1. ## log problem

Hi; y = log(2x - 6) Don't understand why I would factor out the 2 to give me the following? y = log2(x - 3) Whats the point?Thanks.

2. ## Re: log problem

To determine the horizontal dilation (in this case it is of factor 1/2).

3. ## Re: log problem

Doesn't it tell me that when its in the bracket?Also how would you convert it to an exponenetial?Thanks.

4. ## Re: log problem

Ok I got the convertion bit. just need to know why factor it.

5. ## Re: log problem

Originally Posted by anthonye
Hi; y = log(2x - 6) Don't understand why I would factor out the 2 to give me the following? y = log2(x - 3) Whats the point?Thanks.
Points depend on context.

As ProveIt said: the factoring is relevant to dilation.

It would also be relevant in simplifying the following equation:

$log(y + 1) + log(2) = log(2x - 6) = log((2\{x - 3\}) = log(x - 3) + log(2) \implies log(y + 1) = log(x - 3) \implies y + 1 = x - 3$

$\implies y = x - 4.$

A lot of high school algebra is just giving you a set of tools that may be useful in many situations.

6. ## Re: log problem

Ok thanks but why is it relevent to dilation?

7. ## Re: log problem

Originally Posted by anthonye
Ok thanks but why is it relevent to dilation?
$Let\ u = log_w(x - 3)\ and\ u = log_w(2v - 6) \implies log_w(x - 3) = log_w(2\{v - 3\}) = log_w(v - 3) + log_w(2) \implies$

$log_w(x - 3) - log_w(v - 3) = log_w(2) \implies log_w\left(\dfrac{(x - 3)}{(v - 3)}\right) = log_w(2) \implies \dfrac{x - 3}{v - 3} = 2 \implies$

$x - 3 = 2v - 6 \implies x = 2v - 3.$

$\therefore For\ large\ v,\ \dfrac{x}{v} = \dfrac{2v - 3}{v} = 2 - \dfrac{3}{v} \approx 2.$

In English, as y gets larger and larger, the horizontal distance between y = log(x - 3) and the y-axis gets closer and closer to double the distance between y = log(2x - 6) and the y-axis.
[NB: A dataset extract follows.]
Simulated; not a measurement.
{"formula": "SrCaGa2Si2", "space_group": "P6_3/mmc", "property": "orbital make-up of the electronic states", "method": {"name": "r²SCAN, with Löwdin's projections of the states", "program": "our DFT code", "known_error": "In our tests on 61 crystals, our DFT code and VASP agreed within 0.05 eV on a centre and 1 point on a share nine times in ten, but another choice of orbitals often changes a share by 10 to 60% of itself, and typically moves a centre by 0.1 eV, or by 0.3 for an early metal's d and 0.7 for a metal's p."}, "notes": ["Our DFT code projects the states on free atoms' orbitals, made orthogonal by Löwdin's method, and our own script averages over energy, so counts and shares are approximate.", "A shell's centre is the mean energy of the middle 80% of its filled states, over all its element's atoms, and its marks are the means around their 10% and 90% points. Its count includes its share of the bonds, so a formally empty shell has one too.", "Energies are from the Fermi level, and states are counted down to −17 eV. A shell may have gaps between its marks, so its centre is a mean and needn't be a level. Weight in a distant band can pull a mark far out, and the centre too.", "Densities of states are of both spins, and are converged to about 5%, except beside narrow peaks and in dips. Those at the Fermi level are averaged over about 0.1 eV, so beside a steep edge they take in its tail.", "The rest of the states lies in shells that aren't named, such as most elements' outer s, or in no orbital, as between the atoms. Most metals' empty p shells aren't projected on, so their neighbours' counts and shares take in part of that weight.", "The empty d shells of Sr and Ca are projected on for the shares, and not for the counts.", "The d shells of Sr and Ca are wide enough to take in part of the neighbours' states, so their weight at the Fermi level can be too high."], "structure": {"cell": {"a": 4.138, "c": 18.377}, "sites": [["Sr", "2b", 0, 0, 0.25], ["Ca", "2a", 0, 0, 0], ["Ga", "4f", "1/3", "2/3", 0.1272], ["Si", "4f", "1/3", "2/3", 0.6136]], "relaxed_in": "r²SCAN", "starting_structure": "a calculated one from the Open Quantum Materials Database"}, "values": {"filled_shells": {"Ga 4s": {"electrons_per_atom": 1.1, "centre_eV": -7.75, "lower_mark_eV": -10.4, "upper_mark_eV": -3.9}, "Ga 4p": {"electrons_per_atom": 2.7, "centre_eV": -3.44, "lower_mark_eV": -8.6, "upper_mark_eV": -0.7}, "Si 3p": {"electrons_per_atom": 3.3, "centre_eV": -3.29, "lower_mark_eV": -7.2, "upper_mark_eV": -1.4}}, "states_at_the_fermi_level_per_eV_per_atom": 0.34, "mean_states_per_eV_per_atom_in_ranges_from_the_fermi_level": {"−1.5 to 0 eV": 0.24, "−0.3 to 0 eV": 0.33, "0 to 0.3 eV": 0.37, "0 to 1.5 eV": 0.4}, "shares_at_the_fermi_level_percent": {"Sr 4d": 26, "Ga 4p": 24, "Ca 3d": 22, "Si 3p": 17, "Ga 4s": 3, "the rest": 8}, "states_at_the_fermi_level_per_eV_per_atom_of_its_element": {"Sr 4d": 0.53, "Ca 3d": 0.46, "Ga 4s": 0.028, "Ga 4p": 0.24, "Si 3p": 0.18}}, "ground_state": {"method": "r²SCAN", "program": "our DFT code", "energy_above_hull_meV_per_atom": 7, "magnetic_order": "none"}, "notes_on_the_results": {"notes": ["Within 1.5 eV of the Fermi level the density of states, per eV and atom and averaged over about 0.1 eV, is highest (0.55) at the upper end of that range. Within 1.5 eV of the Fermi level it is lowest (0.14) at −1.40 eV."]}, "run_times": {"this_property": ["Our DFT code, r²SCAN single point with density of states, 2 runs (12 atoms, 300 k-points, 1,296-point k-mesh for the density of states): 17 s each on 16 vCPUs (AMD EPYC).", "Of these, the runs added for the analysis of the shells (methods run: r²SCAN) used 4.5 vCPU-minutes.", "Of these, the runs added for the analysis of the Fermi level (methods run: r²SCAN) used 4.5 vCPU-minutes.", "A calculation may also rest on runs that weren't added for it."]}}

For example,

$log_{10}(x - 3) = 1 \implies x = 13.\ And\ log_{10}(2v - 6) = 1 \implies v = 8.\ And\ \dfrac{13}{8} \approx 1.625 \approx 2.$

$log_{10}(x - 3) = 2 \implies x = 103.\ And\ log_{10}(2v - 6) = 2 \implies v = 53.\ And\ \dfrac{103}{53} \approx 1.94 \approx 2.$

$log_{10}(x - 3) = 3 \implies x = 1,003.\ And\ log_{10}(2v - 6) = 3 \implies v = 503.\ And\ \dfrac{1,003}{503} \approx 1.994 \approx 2.$

So 2 is relevant to understanding the dilation even though it is approximate. Frequently, an approximation is all you need.

Now consider $x = a + 3,\ where\ a > 0, and\ b = log_y(a).$

$log_w(x - 3) = log_y(a) = b.\ But\ log_w(2x - 6) = log_w(2a + 6 - 6) = log_w(2a) = log_w(a) + \log_w(2) = b + log_w(2).$

In English the graph of log(x - 3) is always EXACTLY log(2) units below the graph of log(2x - 6). Again 2 is involved although this time it is a function of 2 and is exact rather than approximate.